I don’t know if one or more of Russian-Japanese-Californian Folick’s parents are immigrants, but this feels like a child-of-an-immigrant song: very formally correct in terms of tunecraft, very very direct lyrically, like you’re writing to make sure relatives who speak English as a second language get it. Everyone understands punching yourself in the face!
Guspy Warrior, Baba Manyeruke: “Mutrangarire” (2023)
Music of Africa continues to uncover things the rest of us Anglophone Afropop fans would otherwise never notice. Take this Zimbabwean former dancehall guy making the obligatory amapiano turn, but on his own terms, like inviting his gospel-singing dad “Mechanic” Manyeruke to join in from the second verse and steal the song from him.

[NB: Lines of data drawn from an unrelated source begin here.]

Ge 4.974 -6.361 10.618
Ge 10.635 -6.394 10.635
Ge 7.81 -3.533 10.606
Ge 14.909 -13.458 12.037
Ge 12.086 -10.632 12.037
Ge 12.135 -16.281 12.105
Ge 9.268 -13.412 12.106
Ge 6.394 -10.636 12.069
Ge 9.22 -7.809 12.067
Ge 13.492 -12.051 13.458
Ge 10.659 -9.228 13.456
Ge 7.799 -6.371 13.455
Ge 14.89 -16.294 14.868
Ge 12.079 -13.468 14.889
Ge 9.256 -10.658 14.868

A periodic cell (Ge53V, charge +1, net moment 4 μB), relaxed in r2SCAN with forces of up to 0.12 eV/Å left:
54
Lattice="8.5147 -8.5147 0 8.5147 0 8.5147 0 -8.5147 8.5147" pbc="T T T"
Ge 7.63 -6.207 2.239
Ge 4.965 -3.545 2.157
Ge 2.269 -0.848 2.194
Ge 9.226 -10.69 3.544
Ge 3.536 -4.977 3.547
Ge 6.332 -7.816 3.554
Ge 7.819 -9.217 4.933
Ge 10.646 -6.402 4.933
Ge 4.927 -6.393 5.002
Ge 2.122 -3.582 4.999
Ge 7.814 -3.513 4.998
Ge 5.008 -0.702 4.998
Ge 6.393 -10.638 6.33
Ge 9.237 -13.52 6.407
Ge 12.067 -10.643 6.364
Ge 3.507 -7.799 6.41
Ge 9.227 -7.803 6.359
Ge 6.386 -4.966 6.365
Ge 7.817 -12.043 7.769
Ge 4.984 -9.22 7.772
Ge 10.647 -9.223 7.787
Ge 7.808 -6.387 7.788
Ge 13.466 -6.392 7.771
Ge 10.641 -3.567 7.772
Ge 4.968 -3.55 7.788
Ge 2.008 -6.507 7.893
Ge 7.921 -0.596 7.885
Ge 12.041 -13.507 9.132
Ge 14.926 -10.623 9.134
Ge 6.345 -13.434 9.153
Ge 3.588 -10.683 9.16
Ge 9.221 -10.635 9.2
Ge 6.39 -7.809 9.2
Ge 12.059 -7.797 9.203
Ge 9.229 -4.969 9.202
V 9.194 -16.306 9.59
Ge 10.666 -12.063 10.599
Ge 7.81 -9.219 10.642
Ge 13.49 -9.24 10.602
Ge 4.961 -6.372 10.608
Ge 10.639 -6.39 10.643
Ge 7.792 -3.541 10.609
Ge 14.908 -13.486 12.02
Ge 12.062 -10.635 12.021
Ge 12.114 -16.324 12.058
Ge 9.25 -13.429 12.064
Ge 6.4 -10.632 12.061
Ge 9.224 -7.803 12.059
Ge 13.484 -12.062 13.445
Ge 10.653 -9.231 13.479
Ge 7.798 -6.376 13.482
Ge 12.061 -13.485 14.847
Ge 14.939 -16.325 14.922
Ge 9.222 -10.605 14.923

A periodic cell (Ge53V, charge +1, net moment 2 μB), relaxed in r2SCAN:
54
Lattice="8.5147 -8.5147 0 8.5147 0 8.5147 0 -8.5147 8.5147" pbc="T T T"
Ge 4.969 -3.545 2.141
Ge 7.739 -6.305 2.17
Ge 2.208 -0.773 2.17
Ge 9.239 -10.66 3.543
Ge 6.367 -7.786 3.543
Ge 3.542 -4.969 3.538
Ge 7.806 -9.22 4.956
Ge 4.942 -6.394 4.997
Ge 10.651 -6.382 4.958
Ge 2.119 -3.568 4.999
Ge 7.813 -3.532 4.995
Ge 4.989 -0.702 4.995
Ge 9.238 -13.505 6.389
Ge 6.388 -10.639 6.352
Ge 12.065 -10.644 6.367
Ge 3.524 -7.791 6.39
Ge 9.228 -7.801 6.357
Ge 6.382 -4.967 6.367
Ge 7.8 -12.061 7.788
Ge 4.966 -9.228 7.791
Ge 10.643 -9.219 7.807
Ge 7.809 -6.387 7.807
Ge 13.487 -6.378 7.791
Ge 4.96 -3.554 7.813
Ge 10.651 -3.544 7.79
Ge 7.848 -0.671 7.829
Ge 2.067 -6.445 7.854
Ge 6.367 -13.457 9.204
Ge 12.046 -13.497 9.163
Ge 3.57 -10.662 9.205
Ge 9.221 -10.649 9.198
Ge 14.908 -10.638 9.157
Ge 6.38 -7.808 9.199
Ge 12.072 -7.797 9.199
Ge 9.231 -4.957 9.198
V 9.203 -16.339 9.402
Ge 10.65 -12.068 10.633
Ge 7.807 -9.223 10.643
Ge 13.496 -9.224 10.631
Ge 4.959 -6.381 10.633
Ge 10.643 -6.385 10.645
Ge 7.804 -3.534 10.632
Ge 14.906 -13.48 12.027
Ge 12.065 -10.636 12.026
Ge 9.225 -7.804 12.048
Ge 12.088 -16.329 12.063
Ge 9.22 -13.459 12.062
Ge 6.395 -10.637 12.056
Ge 13.484 -12.059 13.459
Ge 10.652 -9.229 13.48
Ge 7.8 -6.378 13.48
Ge 14.922 -16.331 14.901
Ge 12.069 -13.476 14.874
Ge 9.214 -10.625 14.899

A periodic cell (Ge53V, charge -1, net moment 2 μB), relaxed in r2SCAN:
54
Lattice="8.5147 -8.5147 0 8.5147 0 8.5147 0 -8.5147 8.5147" pbc="T T T"
Ge 4.968 -3.548 2.123
Ge 7.779 -6.35 2.152
Ge 2.164 -0.741 2.154
Ge 9.237 -10.655 3.557
Ge 6.375 -7.788 3.557
Ge 3.547 -4.967 3.552
Ge 7.808 -9.22 4.952
Ge 4.952 -6.396 4.972
Ge 10.644 -6.387 4.954
Ge 2.118 -3.562 4.974
Ge 7.815 -3.534 4.972
Ge 4.981 -0.7 4.972
Ge 9.239 -13.49 6.393
Ge 6.388 -10.64 6.375
Ge 12.064 -10.643 6.379
Ge 3.538 -7.787 6.391
Ge 9.225 -7.803 6.387
Ge 6.385 -4.965 6.379
Ge 7.806 -12.065 7.789
Ge 4.962 -9.223 7.787
Ge 10.646 -9.226 7.798
Ge 2.076 -6.438 7.82
Ge 7.803 -6.383 7.798
Ge 13.487 -6.385 7.79
Ge 4.966 -3.548 7.792
Ge 10.645 -3.543 7.79
Ge 7.853 -0.663 7.807
Ge 6.381 -13.474 9.224
Ge 12.051 -13.49 9.169
Ge 3.557 -10.65 9.224
Ge 9.222 -10.646 9.225
Ge 14.912 -10.633 9.168
Ge 6.379 -7.805 9.224
Ge 12.069 -7.802 9.224
Ge 9.228 -4.961 9.224
V 9.216 -16.331 9.343
Ge 10.651 -12.074 10.622
Ge 7.806 -9.22 10.637
Ge 13.502 -9.227 10.62
Ge 4.951 -6.377 10.621
Ge 10.642 -6.388 10.636
Ge 7.8 -3.531 10.621
Ge 14.903 -13.479 12.041
Ge 12.067 -10.639 12.041
Ge 12.078 -16.329 12.072
Ge 9.219 -13.466 12.072
Ge 6.388 -10.642 12.066
Ge 9.224 -7.804 12.071
Ge 13.483 -12.061 13.457
Ge 10.654 -9.23 13.474
Ge 7.799 -6.376 13.475
Ge 14.909 -16.331 14.903
Ge 12.065 -13.48 14.891
Ge 9.215 -10.636 14.903

A periodic cell (Ge53V, charge -3, net moment 2 μB), relaxed in r2SCAN with forces of up to 0.16 eV/Å left:
54
Lattice="8.5147 -8.5147 0 8.5147 0 8.5147 0 -8.5147 8.5147" pbc="T T T"
Ge 4.974 -3.539 1.965
Ge 8.029 -6.619 2.094
Ge 1.897 -0.48 2.095
Ge 9.247 -10.587 3.545
Ge 6.443 -7.786 3.545
Ge 3.595 -4.921 3.51
Ge 4.993 -6.375 4.901
Ge 7.8 -3.559 4.927
Ge 2.137 -3.529 4.905
Ge 4.947 -0.716 4.923
Ge 7.776 -9.255 4.995
Ge 10.665 -6.362 5.004
Ge 9.28 -13.44 6.361
Ge 12.062 -10.655 6.385
Ge 9.219 -7.811 6.402
Ge 3.599 -7.748 6.355
Ge 6.376 -4.964 6.384
Ge 6.37 -10.663 6.451
Ge 2.226 -6.302 7.747
Ge 7.799 -12.119 7.821
Ge 4.916 -9.23 7.816
Ge 10.644 -9.234 7.816
Ge 7.796 -6.383 7.815
Ge 13.528 -6.384 7.812
Ge 4.965 -3.55 7.816
Ge 10.647 -3.496 7.816
Ge 7.758 -0.746 7.818
V 9.258 -16.283 8.968
Ge 12.084 -13.46 9.217
Ge 9.217 -10.666 9.24
Ge 14.881 -10.661 9.207
Ge 6.365 -7.811 9.239
Ge 12.08 -7.804 9.233
Ge 9.227 -4.949 9.233
Ge 6.496 -13.608 9.326
Ge 3.425 -10.528 9.327
Ge 10.652 -6.378 10.649
Ge 10.633 -12.093 10.663
Ge 7.795 -9.233 10.655
Ge 13.508 -9.223 10.655
Ge 4.938 -6.392 10.662
Ge 7.808 -3.52 10.654
Ge 6.342 -10.685 12.038
Ge 12.002 -16.34 12.071
Ge 9.198 -13.542 12.072
Ge 14.905 -13.484 12.073
Ge 12.058 -10.641 12.072
Ge 9.226 -7.804 12.078
Ge 13.48 -12.064 13.494
Ge 10.646 -9.221 13.509
Ge 7.806 -6.387 13.509
Ge 14.873 -16.373 14.89
Ge 9.173 -10.663 14.895
Ge 12.075 -13.466 14.961

A periodic cell (Ge53V, charge -2, net moment 3 μB), relaxed in r2SCAN:
54
Lattice="8.5147 -8.5147 0 8.5147 0 8.5147 0 -8.5147 8.5147" pbc="T T T"
Ge 7.845 -6.442 2.081
Ge 4.966 -3.548 2.107
Ge 2.072 -0.668 2.081
Ge 9.258 -10.63 3.535
Ge 6.397 -7.769 3.535
Ge 3.553 -4.961 3.559
Ge 7.803 -9.225 4.93
Ge 10.643 -6.387 4.937
Ge 4.966 -6.397 4.957
Ge 2.115 -3.549 4.958
Ge 7.821 -3.545 4.965
Ge 4.969 -0.695 4.965
Ge 9.264 -13.471 6.396
Ge 12.068 -10.653 6.383
Ge 6.395 -10.634 6.382
Ge 3.561 -7.764 6.393
Ge 9.222 -7.807 6.375
Ge 6.376 -4.962 6.383
Ge 7.802 -12.072 7.795
Ge 4.957 -9.227 7.795
Ge 10.645 -9.226 7.796
Ge 7.803 -6.384 7.797
Ge 13.491 -6.382 7.794
Ge 2.172 -6.348 7.81
Ge 4.963 -3.551 7.809
Ge 10.646 -3.539 7.795
Ge 7.799 -0.713 7.86
V 9.25 -16.292 9.152
Ge 6.4 -13.497 9.247
Ge 12.08 -13.465 9.204
Ge 14.885 -10.657 9.192
Ge 3.531 -10.629 9.247
Ge 9.223 -10.649 9.23
Ge 6.379 -7.806 9.23
Ge 12.072 -7.806 9.229
Ge 9.223 -4.958 9.231
Ge 10.643 -12.079 10.643
Ge 7.805 -9.223 10.648
Ge 13.503 -9.229 10.639
Ge 4.949 -6.387 10.643
Ge 10.643 -6.388 10.646
Ge 7.8 -3.526 10.639
Ge 9.188 -13.501 12.049
Ge 12.044 -16.358 12.051
Ge 14.907 -13.487 12.062
Ge 6.38 -10.649 12.074
Ge 12.057 -10.636 12.062
Ge 9.225 -7.804 12.088
Ge 13.482 -12.062 13.473
Ge 10.647 -9.226 13.508
Ge 7.802 -6.383 13.508
Ge 14.903 -16.358 14.923
Ge 12.056 -13.488 14.896
Ge 9.188 -10.64 14.924

A periodic cell (Ge53V, net moment 1 μB), relaxed in r2SCAN with forces of up to 0.21 eV/Å left:
54
Lattice="8.5147 -8.5147 0 8.5147 0 8.5147 0 -8.5147 8.5147" pbc="T T T"
Ge 4.959 -3.555 2.128
Ge 7.77 -6.346 2.158
Ge 2.166 -0.749 2.16
Ge 3.538 -4.976 3.549
Ge 9.236 -10.659 3.555
Ge 6.372 -7.79 3.553
Ge 7.8 -9.226 4.963
Ge 4.94 -6.405 4.992
Ge 10.633 -6.399 4.962
Ge 2.107 -3.575 4.995
Ge 7.811 -3.539 4.993
Ge 4.975 -0.704 4.992
Ge 9.236 -13.509 6.41
Ge 12.057 -10.654 6.381
Ge 6.377 -10.647 6.373
Ge 3.521 -7.79 6.408
Ge 9.216 -7.812 6.386
Ge 6.375 -4.972 6.381
Ge 7.795 -12.07 7.8
Ge 4.955 -9.232 7.8
Ge 10.636 -9.235 7.813
Ge 7.794 -6.394 7.813
Ge 13.477 -6.392 7.807
Ge 4.951 -3.564 7.816
Ge 10.637 -3.555 7.806
Ge 7.824 -0.69 7.837
Ge 2.066 -6.449 7.861
Ge 6.375 -13.482 9.229
Ge 12.038 -13.504 9.179
Ge 3.546 -10.656 9.228
Ge 9.214 -10.658 9.225
Ge 14.893 -10.652 9.18
Ge 6.369 -7.814 9.225
Ge 12.062 -7.814 9.224
Ge 9.214 -4.968 9.224
V 9.183 -16.363 9.358
Ge 10.645 -12.081 10.64
Ge 13.491 -9.235 10.643
Ge 4.947 -6.384 10.641
Ge 10.632 -6.397 10.649
Ge 7.793 -3.54 10.645
Ge 7.798 -9.23 10.652
Ge 12.07 -16.339 12.071
Ge 9.207 -13.473 12.072
Ge 14.897 -13.49 12.054
Ge 6.379 -10.65 12.069
Ge 12.053 -10.643 12.052
Ge 9.216 -7.812 12.073
Ge 13.471 -12.071 13.473
Ge 10.641 -9.234 13.497
Ge 7.793 -6.389 13.497
Ge 14.905 -16.344 14.918
Ge 12.053 -13.493 14.893
Ge 9.202 -10.638 14.919

A periodic cell (Ge53V, net moment 5 μB), relaxed in r2SCAN with forces of up to 0.12 eV/Å left:
54
Lattice="8.5147 -8.5147 0 8.5147 0 8.5147 0 -8.5147 8.5147" pbc="T T T"
Ge 2.033 -0.625 2.033
Ge 4.929 -3.531 2.136
Ge 7.55 -6.299 2.408
Ge 9.26 -10.626 3.505
Ge 6.285 -7.916 3.637
Ge 3.538 -4.981 3.551
Ge 7.819 -9.281 4.977
Ge 4.927 -6.405 4.999
Ge 10.665 -6.426 4.967
Ge 2.121 -3.554 4.957
Ge 7.811 -3.541 4.994
Ge 4.974 -0.717 4.972
Ge 9.262 -13.496 6.378
Ge 6.389 -10.683 6.396
Ge 12.067 -10.663 6.374
Ge 3.547 -7.822 6.384
Ge 9.218 -7.824 6.38
Ge 6.385 -4.988 6.379
Ge 7.824 -12.1 7.811
Ge 4.964 -9.253 7.803
Ge 10.645 -9.248 7.803
Ge 2.16 -6.429 7.789
Ge 7.806 -6.408 7.81
Ge 13.479 -6.424 7.801
Ge 4.989 -3.557 7.804
Ge 10.645 -3.566 7.799
Ge 7.9 -0.625 7.908
Ge 6.353 -13.489 9.224
Ge 12.079 -13.504 9.163
Ge 9.223 -10.662 9.227
Ge 3.504 -10.626 9.228
Ge 14.931 -10.632 9.159
Ge 6.375 -7.823 9.219
Ge 12.053 -7.821 9.23
Ge 9.217 -4.973 9.222
V 9.087 -16.01 9.358
Ge 10.661 -12.1 10.617
Ge 13.47 -9.284 10.617
Ge 7.807 -9.235 10.65
Ge 4.958 -6.397 10.646
Ge 7.799 -3.541 10.642
Ge 10.631 -6.404 10.653
Ge 12.045 -16.37 12.03
Ge 14.909 -13.498 12.047
Ge 9.253 -13.488 12.085
Ge 6.385 -10.655 12.062
Ge 12.05 -10.675 12.063
Ge 9.219 -7.821 12.079
Ge 13.485 -12.093 13.481
Ge 10.639 -9.254 13.497
Ge 7.798 -6.396 13.504
Ge 14.918 -16.365 14.92
Ge 12.064 -13.508 14.899
Ge 9.204 -10.629 14.943

A periodic cell (Ge53V, net moment 3 μB), relaxed in r2SCAN:
54
Lattice="8.5147 -8.5147 0 8.5147 0 8.5147 0 -8.5147 8.5147" pbc="T T T"
Ge 7.715 -6.311 2.182
Ge 4.957 -3.558 2.151
Ge 2.203 -0.801 2.182
Ge 9.225 -10.676 3.559
Ge 6.352 -7.799 3.561
Ge 3.53 -4.983 3.555
Ge 7.798 -9.23 4.959
Ge 4.932 -6.402 5.003
Ge 10.635 -6.396 4.958
Ge 2.112 -3.581 5.003
Ge 7.803 -3.536 4.998
Ge 4.981 -0.712 4.998
Ge 9.228 -13.513 6.408
Ge 12.056 -10.653 6.383
Ge 6.38 -10.647 6.374
Ge 3.513 -7.797 6.41
Ge 9.217 -7.812 6.378
Ge 6.374 -4.972 6.384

Adeem the Artist: “One Night Stand”
Simple trick: make a song that sounds like it could’ve been on the radio c. 2000 by hiring Butch Walker to produce it, except make it explicitly queer, the enby singer saying “I played coy to see how high he’d trace my inner thigh”. That it becomes a paean to if not necessarily monogamy then at least open-term relationships is as trad as country gets.
Skee Mask: “BB Care”
Skee Mask came up as a breakbeats guy before finding wider acclaim by covering a wider terrain of electronic sounds. Though I did eventually come to terms with this, it’s no shock that my favorite recent track of his is… a bunch of breakbeats, albeit accompanied by lingering synths that show artistic development and all that.
Dieuf-Dieul de Thiès: “Djirim” (live 2017)

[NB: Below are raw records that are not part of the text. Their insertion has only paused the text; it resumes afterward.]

Relaxed structures from a DFT study of these cases:
- the reaction Hf(NMe2)4 → HfC8H24N4(H)* (in which the surface's O-H bond parts, with what it took from the surface in brackets; Hf(NMe2)4 = tetrakis(dimethylamido)hafnium) at a full inhibitor layer of aniline (bound by aniline + OH* → C6H6N* + H2O; 4.2 per nm²), less one molecule per cell, on amorphous HfO2 with 6.7 OH per nm²
- tetrakis(dimethylamido)hafnium adsorbed on a full inhibitor layer of aniline (bound by aniline + OH* → C6H6N* + H2O; 4.2 per nm²), less one molecule per cell, on amorphous HfO2 with 6.7 OH per nm²
- the reaction O-H* + Hf(NMe2)4 → O-Hf(NMe2)3* + HNMe2 (Hf(NMe2)4 = tetrakis(dimethylamido)hafnium) at a full inhibitor layer of aniline (bound by aniline + OH* → C6H6N* + H2O; 4.2 per nm²) on amorphous HfO2 with 6.7 OH per nm²
- the reaction O-H* + Hf(NMe2)4 → O-Hf(NMe2)3* + HNMe2 (Hf(NMe2)4 = tetrakis(dimethylamido)hafnium) at a full inhibitor layer of aniline (bound by aniline + OH* → C6H6N* + H2O; 4.2 per nm²), less one molecule per cell, on amorphous HfO2 with 6.7 OH per nm²
- the reaction [C6H5N]H* + Hf(NMe2)4 → [C6H5N]Hf(NMe2)3* + HNMe2 (Hf(NMe2)4 = tetrakis(dimethylamido)hafnium) at a full inhibitor layer of aniline (bound by aniline + OH* → C6H6N* + H2O; 4.2 per nm²), less one molecule per cell, on amorphous HfO2 with 6.7 OH per nm²
- the reaction [C6H5N]H* + Hf(NMe2)4 → [C6H5N]Hf(NMe2)3* + HNMe2 (Hf(NMe2)4 = tetrakis(dimethylamido)hafnium) at a full inhibitor layer of aniline (bound by aniline + OH* → C6H6N* + H2O; 4.2 per nm²) on amorphous HfO2 with 6.7 OH per nm²
- the reaction Hf(NMe2)4 → HfC8H24N4(H)* (in which the surface's O-H bond parts, with what it took from the surface in brackets; Hf(NMe2)4 = tetrakis(dimethylamido)hafnium) at a full inhibitor layer of aniline (bound by aniline + OH* → C6H6N* + H2O; 4.2 per nm²) on amorphous HfO2 with 6.7 OH per nm²
- tetrakis(dimethylamido)hafnium adsorbed on a full inhibitor layer of aniline (bound by aniline + OH* → C6H6N* + H2O; 4.2 per nm²) on amorphous HfO2 with 6.7 OH per nm²

They can include metastable forms and reference structures, such as a clean host or a free molecule. Learned potentials proposed many of the starting structures, and made any amorphous part.

A slab (C32H58Hf29N8O59), relaxed in r2SCAN+rVV10 with the first 49 atoms held:
186
Lattice="11.0452 0 0 -0.3012 10.8186 0 0 0 35" pbc="T T F"
H 3.936 6.808 6
O 4.147 7.473 6.655
H 0.503 1.544 7.021
H 2.618 3.776 7.005
O 1.034 0.885 7.479
O 1.971 3.436 7.627
H 6.892 8.544 7.691
O 1.544 9.102 7.869
O 9.528 8.735 8.066
Hf 3.057 7.979 8.209
H 4.377 10.627 8.22
O 2.018 6.307 8.3
O 4.565 9.685 8.311
O 6.901 8.257 8.61
Hf -0.088 9.996 8.559
O 10.165 4.413 8.75
Hf 2.333 1.742 8.914
O 4.261 1.958 8.916
Hf 1.026 4.792 8.981
H 6.879 6.044 8.958
O 9.872 0.572 9.287
O 6.962 5.309 9.578
O 7.571 2.533 9.751
Hf 8.725 8.243 9.782
O 1.72 0.124 9.932
Hf 5.617 9.168 10.042
O 1.548 3.061 10.13
Hf 8.717 4.309 10.109
O 3.958 7.954 10.117
Hf 5.618 2.347 10.356
O 9.403 6.454 10.389
O 10.53 9.066 10.431
O 5.564 0.263 10.567
Hf 8.797 1.012 10.78
O 7.66 9.826 10.836
O 0.983 5.385 10.872
O 5.046 4.194 10.951
O 6.887 7.56 10.973
O 9.74 2.813 11.216
Hf 6.206 5.764 11.69
O 1.466 8.172 11.661
Hf 0.733 10.249 11.7
Hf -0.152 6.857 11.828
Hf 0.517 3.438 11.92
O 7.726 4.499 11.956
O 4.279 2.079 12.061
O 6.846 1.814 12.203
Hf 3.387 7.977 12.179
O 5.192 9.052 12.168
O 9.967 0.188 12.263
O 1.001 1.495 12.353
O 4.179 6.127 12.352
Hf 5.157 0.296 12.645
O 10.284 5.037 12.593
O 2.789 10.191 12.551
Hf 4.042 3.952 12.816
O 9.399 8.109 12.8
Hf 7.374 8.691 12.76
O 2.069 4.03 13.147
O 6.749 6.888 13.477
O 6.7 10.459 13.511
Hf 7.481 3.155 13.567
O 5.808 4.337 13.61
O 0.438 9.91 13.729
O 0.386 6.871 13.909
Hf 10.78 1.072 13.989
O -0.048 3.157 14.212
O 2.981 8.11 14.244
O 8.853 1.758 14.301
O 4.456 0.036 14.559
Hf 10.243 5.149 14.578
O 3.868 2.819 14.791
O 8.292 4.703 14.825
Hf 10.138 8.618 14.75
Hf 2.228 10.089 14.774
O 6.489 1.908 14.944
O 7.923 8.748 14.888
H 5.722 4.948 14.978
O 1.583 1.225 15.08
Hf 1.874 3.362 15.105
Hf 7.896 0.161 15.174
O 3.183 5.22 15.181
Hf 7.477 6.661 15.388
Hf 1.891 6.831 15.377
O 9.615 10.541 15.371
O 9.492 6.828 15.597
O 0.752 5.04 15.833
Hf 4.844 1.498 15.908
O 5.832 5.385 15.903
O 0.945 8.626 15.87
H 7.587 3.451 16.627
O 6.519 0.17 16.714
N 3.127 10.669 16.857
Hf 4.157 4.91 16.963
O 2.614 3.427 17.123
O 3.056 6.754 17.144
H 3.885 10.013 17.058
H 0.9 0.627 17.259
N 6.93 7.391 17.298
H 9.444 8.245 17.413
H 6.299 10.431 17.511
N 5.173 2.906 17.65
C 7.595 3.276 17.692
H 6.052 7.047 17.675
H 2.147 3.102 17.903
H 9.684 3.685 17.879
H 3.079 7.31 17.93
C 8.759 8.804 18.038
C 2.852 0.262 18.077
C 1.527 0.715 18.138
C 7.415 8.402 18.098
H 4.465 2.627 18.332
C 6.403 2.958 18.349
C 8.774 3.415 18.409
H 10.308 10.041 18.806
H 1.537 5.447 18.933
N 4.687 5.455 18.918
C 9.254 9.8 18.864
C 6.589 9.08 19.024
H 5.486 4.849 19.11
H -0.1 7.25 19.106
H 5.553 8.77 19.127
H 9.74 5.953 19.161
H 4.34 10.775 19.239
C 3.619 0.324 19.252
C 1.024 1.281 19.304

Founded in 1979, one of that time’s most popular Senegalese bands outside of Dakar finally got around to releasing their debut studio album last year. As this performance from a festival in the Netherlands shows, they’d been carrying the material around for a long time. Younger trombonist Wilfried Zinsou gets the main hook, but it’s great to see OG singer Bassirou Sarr and I think the late Pape Seck on guitar get their time in the Dutch sun.
Katy Kirby: “Cubic Zirconia”
Indie singer-songwriting which in addition to being on the righteous “you can make out the words” side, has some art to its artifice. It’s about working out one’s sexuality, and also about how some misfits have the ability to turn on Functional Normie mode, while others are stuck being “the prettiest mermaid in the souvenir shop”, unless they decide to be the drunkest.
Simona: “Cocon”
Argentina-to-Barca technically-a-singer who takes a reggaeton base and combines it with trendier club sounds. About a minute in this hits a clattering, rather random breakdown, which may or may not be to your taste depending on whose hand hyperpop makes you want to crush with a mallet; me, I was relieved when she got back to the porn sighs.

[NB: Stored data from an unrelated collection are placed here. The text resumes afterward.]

Relaxed structures from a DFT study of the intrinsic stacking fault on (111) in a random fcc Ag0.917Cu0.083 alloy

They can include metastable forms and reference structures, such as a clean host or a free molecule. Learned potentials proposed many of the starting structures, and made any amorphous part.

The alloy (Ag66Cu6), relaxed in r2SCAN:
72
Lattice="8.6314 -4.9833 0 0 9.9667 0 -1.4386 0.8306 14.1329" pbc="T T T"
Ag 1.445 -0.822 1.131
Ag 2.879 1.644 1.143
Ag 4.317 -0.805 1.165
Ag 7.194 -0.812 1.189
Ag -0.03 1.621 1.191
Ag 5.808 1.739 1.238
Ag 4.339 4.147 1.169
Cu 7.201 4.12 1.222
Ag 1.416 4.161 1.183
Ag 2.874 6.64 1.182
Ag 5.777 6.606 1.178
Ag -0.03 6.718 1.231
Ag 4.344 -2.488 3.529
Ag 7.201 -2.491 3.549
Ag 2.881 -0.005 3.533
Ag 1.423 2.489 3.537
Ag 4.317 2.491 3.545
Cu 7.194 2.488 3.542
Ag 5.805 4.908 3.49
Ag 2.873 4.979 3.546
Ag 1.432 7.468 3.546
Ag -0.035 9.883 3.486
Ag 5.795 0.073 3.58
Ag -0.043 5.053 3.592
Cu 7.188 0.865 5.847
Ag 5.797 3.259 5.846
Ag -0.045 8.228 5.849
Ag 5.783 -1.616 5.892
Ag 1.426 0.805 5.872
Ag 4.339 0.827 5.917
Ag 2.854 3.322 5.927
Ag 0.002 3.363 5.918
Ag 1.407 5.779 5.944
Ag 4.341 5.8 5.865
Ag 7.204 5.799 5.892
Ag 2.881 8.284 5.897
Ag 7.229 -0.804 8.199
Ag 0.021 1.704 8.248
Ag 5.797 1.663 8.23
Ag 4.292 4.146 8.224
Ag -0.02 6.616 8.229
Ag 2.846 6.596 8.246
Ag 5.751 6.645 8.239
Ag 1.43 9.136 8.234
Ag 4.306 -0.831 8.271
Ag 2.862 1.694 8.262
Cu 1.439 4.144 8.26
Ag 7.202 4.133 8.28
Ag 7.171 -2.483 10.591
Ag 2.849 0.024 10.641
Ag 5.779 0.042 10.588
Ag 1.436 2.495 10.6
Ag 4.391 2.493 10.595
Cu 7.202 2.496 10.587
Ag -0.001 4.997 10.552
Ag 2.862 4.955 10.565
Ag 5.777 4.952 10.602
Ag 1.378 7.475 10.582
Ag 4.287 7.467 10.61
Ag -0.006 9.969 10.632
Ag 5.743 -1.632 12.949
Cu 1.424 0.836 12.946
Ag 7.199 0.876 12.914
Ag 0.004 3.292 12.946
Ag 2.862 3.276 12.942
Ag 1.448 5.803 12.941
Ag -0.002 8.327 12.921
Ag 7.201 -4.149 12.99
Ag 2.841 -1.624 12.96
Ag 4.273 0.85 12.972
Ag 5.776 3.338 12.972
Ag 4.339 5.795 12.981

The alloy (Ag66Cu6), relaxed in r2SCAN:
72
Lattice="8.6314 -4.9833 0 0 9.9667 0 0 -1.6611 14.1328" pbc="T T T"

Mackenzie Carpenter: “Dozen Red Flags”
As a relief from sociopolitical issues, here’s a pre-release from an album due on Friday that’s about an evidently terrible man whom the narrator still inexplicably gives a chance to, which could be a metaphor for oh stop it stop it. Her performance is cute and funny, with a yellow flag being that she’s sort of a lazy singer by country standards, but said standards are so high that non-specialists might not mind much.
Shaunmusiq, Myztro, Scotts Maphuma, CowBoii, Kabelo Sings, Mbuxx: “Yini Ngathi”
I’m still trying to work out what “quantum sound” is (and what it has to do with Toyota minibuses) so I don’t know if this is quantum sound. Whatever it is, it’s from the harder edge of Greater Amapiano, the sternness of the low synth mitigated by a hyperactive squeak that’s like a ball haphazardly bouncing around inside a… Toyota Quantum? Yeah I dunno.
Tom Noble: “Time Is Running Out”
If what you want out of your Studio 54 revivalists is attention to detail and also the sense that Disco Demolition Night is right around the corner, here’s your song (and associated album), so long in the making that singer Darwin Jones sadly passed away before its release. For him, let’s remember that time or an approximation of it can be bottled and served in a brandy snifter.
Hustle, Valentino Ignoto: “Baroud”
Dave Moore is taking on another not entirely thankless year of, among other things, tracking the worldwide spread of amapiano’s tendrils. A vaguely militaristic-sounding Algerian rapper (in vibe more than form)/Italian producer collab? Yeah, that can have stuttering log drums. Not the worst thing with the potential to do a mini Peso Pluma.
Jon Langford’s Men of Gwent: “Adrian Street” (2015)
Top three songs related to fake gay Welsh pro wrestler Adrian Street: (1) this; (2) Exotic Adrian Street and the Pile Drivers: “Imagine What I Could Do to You”; (3) Luke Haines: “Linda’s Head”. This one is sociologically deepest, with admiration for Street for finding a way to avoid black lung, but the gap between 1 and 2 is smaller than it has any right to be.
Royel Otis: “Linger” (Sirius XM Session) and “Murder on the Dancefloor” (Triple J Like a Version)
Australia’s great guitar-pop hopes consist of an effective guitarist—that’s Royel—and a remarkable singer—that’s Otis—with a smooth gentleness in his fourth octave that’s genuinely hard to find precedents for in white male popular singing. “Linger” edges out Faye Wong for best Cranberries cover through the ease with which Otis switches between falsetto and head voice “have to”s. “Murder on the Dancefloor” is even better for a matter-of-factness about both his ability and the subject matter that makes me think the best comp might be the Blue Sky Boys: murder or no murder, he won’t be the one to kill the groove. Their own material isn’t yet up to this standard; in the meantime, I think the streaming economy makes it economically viable to be the world’s best cover band.